> _TASK PROMPT_
According to the forum thread on benchmarking dynamic allocation, what does __attribute__ ((malloc)) tell gcc? Please answer in one sentence.

> _EXCERPT_
>>>>>
Do you use a garbage collector?

G

gpderetta

Well, now you see, this is nearly the same problem as with your Java
flags...

Exactly my point :).

And btw, you can make N up to the max virtual memory size on your
machine. No need to fine tune for the exact N of your program.
Also, no memory wasted, any modern (read: written in the last 30
years) will fault in memory on demand, so you waste 0 bytes (modulo
the page granularity).

Razii, did you try my version with __attribute__((pure)) (http://
pastebin.com/m76543e97)?
A good compiler with powerful intraprocedural optimizations could
figure out the attribute by itself, for real life compilers we have to
help them a bit.

If tried the same program in haskel, you would also get Time:0, for
whaterver n you could immagine (even some order of magnitude more than
your phisical memory). That's to prove that testing how fast you can
make a program that does nothing makes absolutely no sense.

My purpose (other than having fun) is not to show that C++ is faster
than java or viceversa, but simply that benchmarking is hard. This
benchmark is simply useless and is not benchmarking at all how costly
is dynamic allocation, but simply how good is a specific compiler at
interprocedural optimizations.
 
G

gpderetta

Well, IMVHO, I would expect a dynamic memory test to at least free some
memory here and there...

In a dynamic memory test yes, maybe. But this test is not it. This
test is just showing how fast is a language at doing nothing.
A real test would do something that must be computed at runtime (for
example by reading an input file containing the specific create/delete
operations).
You can't really free any memory when you define it
as:

static char buf[5000000];

Some might say that this could possibly be a form of "cheating" within the
narrow scope of a benchmark that deals with "dynamic" memory.

As James Kanze said, never trust a benchmark you didn't rig
yourself :).
I'll have to try this benchmark with LLVM to see if it can figure out
that it does nothing even without __attribute__((pure)).
Who knows. ;^)


There is the __attribute__ ((malloc))

Unfortunately this simply tells gcc that the result doesn't alias with
any other pointer.
GCC is, by desing, incapable of removing call to mallocs. The
mantainers believe, as you can legally replace the standard malloc,
that every malloc invocation is a visible side effect and cannot be
safely removed. If gcc could do link time optimiations, it could of
course detect if the standard malloc was being overridden.
... Anyway, I do agree that C++ does
not have that many opportunities to optimize calls into malloc.

Actually it is just that current implementations refrain from doing
that. The standard certainly allows those optimizations, if they
cannot be detected (as-if rule).
You can certainly implement a dynamic region allocator. However, IMVHO, I
would classify your benchmark code as a static region allocator.

Yes that's true. I could do dynamic region allocation. It would
probably run a little slower than the current program, but it could
make Razii happy. Unfortunately nobody is paying me to do that :)
<<<<<
> _ENTRIES SHOWN_
>>>>>
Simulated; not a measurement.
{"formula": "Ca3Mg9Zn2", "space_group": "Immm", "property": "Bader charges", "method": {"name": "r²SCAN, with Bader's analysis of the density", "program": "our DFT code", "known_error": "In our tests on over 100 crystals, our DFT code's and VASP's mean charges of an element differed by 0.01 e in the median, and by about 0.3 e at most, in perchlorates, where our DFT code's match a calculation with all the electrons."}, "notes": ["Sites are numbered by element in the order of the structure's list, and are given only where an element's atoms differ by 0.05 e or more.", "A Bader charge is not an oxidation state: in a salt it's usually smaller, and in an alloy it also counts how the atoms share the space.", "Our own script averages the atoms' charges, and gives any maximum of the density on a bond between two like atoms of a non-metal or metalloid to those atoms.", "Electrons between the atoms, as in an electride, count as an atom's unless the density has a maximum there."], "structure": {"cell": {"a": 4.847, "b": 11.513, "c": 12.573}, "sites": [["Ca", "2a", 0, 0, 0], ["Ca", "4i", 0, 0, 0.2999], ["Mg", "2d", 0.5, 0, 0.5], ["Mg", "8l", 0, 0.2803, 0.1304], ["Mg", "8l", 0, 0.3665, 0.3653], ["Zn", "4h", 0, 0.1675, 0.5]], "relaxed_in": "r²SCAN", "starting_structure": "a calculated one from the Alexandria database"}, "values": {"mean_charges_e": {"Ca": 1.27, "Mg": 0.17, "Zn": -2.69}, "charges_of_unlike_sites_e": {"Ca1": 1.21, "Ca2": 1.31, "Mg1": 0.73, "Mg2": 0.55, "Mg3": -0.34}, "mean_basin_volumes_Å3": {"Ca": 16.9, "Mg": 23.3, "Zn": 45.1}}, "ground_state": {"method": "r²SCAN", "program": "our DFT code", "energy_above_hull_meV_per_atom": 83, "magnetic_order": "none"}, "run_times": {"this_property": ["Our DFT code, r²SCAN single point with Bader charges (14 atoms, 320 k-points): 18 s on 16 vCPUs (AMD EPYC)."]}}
<<<<<
>>>>>
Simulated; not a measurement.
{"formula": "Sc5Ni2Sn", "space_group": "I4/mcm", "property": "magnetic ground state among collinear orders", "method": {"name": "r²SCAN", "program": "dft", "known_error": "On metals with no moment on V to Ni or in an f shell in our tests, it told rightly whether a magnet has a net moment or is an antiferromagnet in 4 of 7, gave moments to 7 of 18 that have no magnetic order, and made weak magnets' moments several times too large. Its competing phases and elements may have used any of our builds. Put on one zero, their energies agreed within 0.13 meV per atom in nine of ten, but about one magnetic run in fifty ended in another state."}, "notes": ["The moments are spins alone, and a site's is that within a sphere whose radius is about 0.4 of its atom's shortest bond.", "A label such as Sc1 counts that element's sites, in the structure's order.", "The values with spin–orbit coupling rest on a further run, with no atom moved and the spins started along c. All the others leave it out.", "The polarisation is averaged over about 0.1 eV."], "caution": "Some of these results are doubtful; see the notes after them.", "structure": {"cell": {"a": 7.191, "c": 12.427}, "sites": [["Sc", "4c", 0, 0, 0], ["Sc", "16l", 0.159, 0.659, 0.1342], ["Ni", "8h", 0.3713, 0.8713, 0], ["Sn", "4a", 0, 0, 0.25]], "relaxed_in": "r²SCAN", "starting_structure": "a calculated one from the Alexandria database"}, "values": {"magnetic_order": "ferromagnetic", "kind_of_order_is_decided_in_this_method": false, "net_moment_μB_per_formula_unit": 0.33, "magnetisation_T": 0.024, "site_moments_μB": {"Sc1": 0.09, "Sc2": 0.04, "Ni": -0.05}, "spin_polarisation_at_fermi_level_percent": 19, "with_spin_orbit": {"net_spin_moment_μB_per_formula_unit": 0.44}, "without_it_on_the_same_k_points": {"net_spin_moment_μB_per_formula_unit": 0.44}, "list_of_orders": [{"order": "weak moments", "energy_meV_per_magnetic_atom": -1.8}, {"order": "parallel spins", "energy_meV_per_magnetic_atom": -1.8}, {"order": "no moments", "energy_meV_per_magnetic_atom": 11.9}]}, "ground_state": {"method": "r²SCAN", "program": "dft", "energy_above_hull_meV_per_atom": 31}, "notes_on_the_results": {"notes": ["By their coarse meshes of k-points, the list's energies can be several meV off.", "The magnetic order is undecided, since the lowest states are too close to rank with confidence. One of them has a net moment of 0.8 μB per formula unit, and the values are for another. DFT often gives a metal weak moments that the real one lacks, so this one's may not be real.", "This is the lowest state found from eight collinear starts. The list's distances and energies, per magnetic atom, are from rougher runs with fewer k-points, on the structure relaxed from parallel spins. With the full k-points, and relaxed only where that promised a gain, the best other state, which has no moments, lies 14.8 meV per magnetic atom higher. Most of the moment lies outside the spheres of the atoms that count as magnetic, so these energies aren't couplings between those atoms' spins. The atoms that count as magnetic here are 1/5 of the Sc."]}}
<<<<<
> _OUTPUT FOR THIS EXERCISE_
It tells gcc that the result doesn't alias with any other pointer.